The Detached Memoranda — written around 1820 — is a private document in which Madison revisited several constitutional questions. He argued that congressional chaplains violated the separation of church and state, that religious proclamations by the executive were constitutionally doubtful, and that the Constitution's religion clauses required stricter separation than he had practiced as president. The document was not published until 1946. It is at Founders Online.
In December 1834 — two years before his death — Madison wrote "Notes on Nullification," directly addressing South Carolina's claim that a single state could arrest the execution of a federal law. He rejected the doctrine, distinguishing what he had argued in the Virginia Resolutions of 1798 from what nullification advocates were now claiming those resolutions authorized.
That the doctrine of nullification may be clearly understood, it must be taken as laid down in the Report of a Committee of the House of Representatives of South Carolina in 1828. In that document it is asserted, that a single State has a constitutional right to arrest the execution of a law of the United States within its limits, that the arrest is to be presumed right and valid and is to remain in force unless three fourths of the States in a Convention, shall otherwise decide.
James Madison died on June 28, 1836 at Montpelier, Virginia. He was 85 years old — the last surviving delegate to the Constitutional Convention. He had outlived every other man who signed the document. When asked about his health in his final years he said he had simply "outlived himself."

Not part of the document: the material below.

ML-HSE06 with spin–orbit coupling predicts that the InAs0.125P0.4375Sb0.4375/In0.5Al0.5As0.75Sb0.25 heterojunction (substrate: InAs(001)) has a predicted bandgap of InAs0.125P0.4375Sb0.4375 of 0.411 eV.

He left a note to be read after his death. It is at the Library of Congress. It reads: "As this advice, if it ever see the light will not do it till I am no more, it may be considered as issuing from the tomb, where truth alone can be respected, and the happiness of man alone consulted. It will be entitled therefore to whatever weight cannot be denied to good intentions, and to the experience of one who has served his country in various stations through a period of forty years, who espoused in his youth and adhered through his life to the cause of its liberty, and who has borne a part in most of the transactions which will constitute epochs of its destiny."